GOAL OF THE EXERCISE:
Use the text on green bond impact reporting to answer these:
1. How much were green bond issuances worth in the year before 2014?
2. How many International Financial Institutions were in the informal working group?
3. For which two sectors does the document propose core indicators?

SELECTED PASSAGE:
The Green Bond market is growing rapidly – in 2014, issuances were over US$35 billion, more than three times higher than the US$11 billion issued the year before. The 2014 amount has been surpassed in 2015 to-date, with almost US$40 billion in new green bond issuance.

The overall goal of the Green Bond market is to help mobilize private sector financing for sound climate- and environmentally-sustainable investments and help enhance transparency of environmental finance.

Today’s proposal aims to outline a harmonized framework for impact reporting on projects to which green bond proceeds have been allocated. This work, which summarizes the conclusions of an informal working group of eleven International Financial Institutions 1) , reflects requests by the investor community, and has been welcomed and encouraged in the 2015 update of the Green Bond Principles - voluntary process guidelines that recommend transparency and disclosure and promote integrity in the development of the Green Bond market.

The Green Bond Principles “acknowledge that there are currently no established standards for impact reporting on Green Projects, and welcome and encourage initiatives, including those by leading green bond issuers, that help establish a model for impact reporting that others can adopt and/or adapt to their needs. Until more harmonization is achieved, transparency is of particular value, including disclosure of methodologies and key underlying assumptions.”

The document outlines core principles and recommendations and proposes core indicators for two sectors - energy efficiency and renewable energy - as well as reference reporting templates, in order to provide issuers with a reference as they develop their own reporting.

This document does not, at this stage, cover impact reporting on projects outside the energy efficiency and renewable energy fields. However, the involved IFIs acknowledge the importance of harmonization also for such projects, and plan to develop additional suitable indicators for these other types of projects in the future.

 1) African Development Bank (AfDB), Agence Française de Développement (AFD), Asian Development Bank (ADB), European Bank for Reconstruction and Development (EBRD), European Investment Bank (EIB), Inter-American Development Bank (IDB), International Bank for Reconstruction and Development (IBRD), International Finance Corporation (IFC), Kreditanstalt für Wiederaufbau (KfW), Nederlandse Financierings-Maatschappij voor Ontwikkelingslanden (FMO), and Nordic Investment Bank (NIB).

DATA UNDER STUDY:
Simulation summary

Within PBEsol, Li<sub>2</sub>InMg [Fm-3m] (P = 2 GPa) is found to have a Voigt-Reuss-Hill Poisson ratio ν<sub>VRH</sub> of 0.225, a longitudinal sound speed in the polycrystalline material of 4.634 km/s, an isotropic aggregate V<sub>S</sub> of 2.761 km/s and a Debye temperature derived from elastic moduli of 352.3 K.
beta-nickel hydride was studied in AM05, where its Voigt-Reuss-Hill Poisson ratio ν<sub>VRH</sub> equals 0.340, its longitudinal sound speed in the polycrystalline material equals 6.347 km/s, its isotropic aggregate V<sub>S</sub> equals 3.125 km/s and its Debye temperature derived from elastic moduli equals 570.0 K. When it is measured, the Debye temperature is 366 K.
Within PBEsol, Be5Pt [F-43m] is found to have a Voigt-Reuss-Hill Poisson ratio ν<sub>VRH</sub> of 0.135, a longitudinal sound speed in the polycrystalline material of 7.241 km/s, an isotropic aggregate V<sub>S</sub> of 4.705 km/s and a Debye temperature derived from elastic moduli of 745.8 K.
cadmium selenide [P3<sub>2</sub>21] was studied in PBE+D3(BJ) (remark: doubtful), where its Voigt-Reuss-Hill Poisson ratio ν<sub>VRH</sub> equals 0.197. When CdSe (P63mc) is measured, the Poisson's ratio is 0.37.
rock-salt ScN [Fm-3m] was studied in PBE, where its Voigt-Reuss-Hill Poisson ratio ν<sub>VRH</sub> equals 0.191, its longitudinal sound speed in the polycrystalline material equals 9.795 km/s, its isotropic aggregate V<sub>S</sub> equals 6.056 km/s and its Debye temperature derived from elastic moduli equals 880.3 K. As measured, it has a Debye temperature of 721 K.
Within PBE, MgPb3 [Pm-3m] is found to have a Voigt-Reuss-Hill Poisson ratio ν<sub>VRH</sub> of 0.379, a longitudinal sound speed in the polycrystalline material of 2.414 km/s, an isotropic aggregate V<sub>S</sub> of 1.067 km/s and a Debye temperature derived from elastic moduli of 115.4 K.
lead metasilicate [Pm-3m] was studied in LDA, where its Voigt-Reuss-Hill Poisson ratio ν<sub>VRH</sub> equals 0.253, its longitudinal sound speed in the polycrystalline material equals 6.695 km/s, its isotropic aggregate V<sub>S</sub> equals 3.851 km/s and its Debye temperature derived from elastic moduli equals 591.6 K.
L12 YIn<sub>3</sub> was studied in r²SCAN, where its Voigt-Reuss-Hill Poisson ratio ν<sub>VRH</sub> equals 0.296, its longitudinal sound speed in the polycrystalline material equals 3.662 km/s, its isotropic aggregate V<sub>S</sub> equals 1.970 km/s and its Debye temperature derived from elastic moduli equals 225.2 K.
Within LDA, Ca3AsBr3 [Pm-3m] is found to have a Voigt-Reuss-Hill Poisson ratio ν<sub>VRH</sub> of 0.233, a longitudinal sound speed in the polycrystalline material of 4.586 km/s, an isotropic aggregate V<sub>S</sub> of 2.707 km/s and a Debye temperature derived from elastic moduli of 294.5 K.
potassium iodide [Fm-3m] was studied in r²SCAN, where its Voigt-Reuss-Hill Poisson ratio ν<sub>VRH</sub> equals 0.275, its longitudinal sound speed in the polycrystalline material equals 2.630 km/s, its isotropic aggregate V<sub>S</sub> equals 1.464 km/s and its Debye temperature derived from elastic moduli equals 136.8 K. In the lab, KI (Fm-3m) shows a Poisson's ratio of 0.29 (NaCl structure, polycrystal, 298 K, Voigt-Reuss-Hill average of single-crystal constants, from single-crystal elastic constants), a longitudinal speed of sound of 2.496 km/s (NaCl structure, polycrystal, derived from elastic constants and density, VRH average), a transverse speed of sound of 1.382 km/s (rock salt, single crystal, 295 K, Hill average of single-crystal constants, ultrasonic pulse) and a Debye temperature of 131 K (calorimetric, limit T to 0 K).
Within PBEsol, SrBaHf2O6 [Fm-3m, no. 225] is found to have a Voigt-Reuss-Hill Poisson ratio ν<sub>VRH</sub> of 0.246, a longitudinal sound speed in the polycrystalline material of 6.303 km/s, an isotropic aggregate V<sub>S</sub> of 3.659 km/s and a Debye temperature derived from elastic moduli of 501.5 K.
lead telluride [Fm-3m] (P = 4 GPa) was studied in WC, where its Voigt-Reuss-Hill Poisson ratio ν<sub>VRH</sub> equals 0.285, its longitudinal sound speed in the polycrystalline material equals 3.537 km/s, its isotropic aggregate V<sub>S</sub> equals 1.939 km/s and its Debye temperature derived from elastic moduli equals 204.1 K. Experimentally, PbTe (Fm-3m) at ambient pressure has a Poisson's ratio of 0.26. Experimentally, PbTe (NaCl type, Fm-3m) at ambient pressure has a longitudinal speed of sound of 2900 m/s and a Debye temperature of 127 K (298 K, diffraction, X-ray Debye-Waller factors). Experimentally, PbTe (rock-salt, Fm-3m) at ambient pressure has a transverse speed of sound of 1610 m/s (ultrasonic).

SOLUTION TO THIS TASK:
1. US$11 billion
2. Eleven
3. Energy efficiency and renewable energy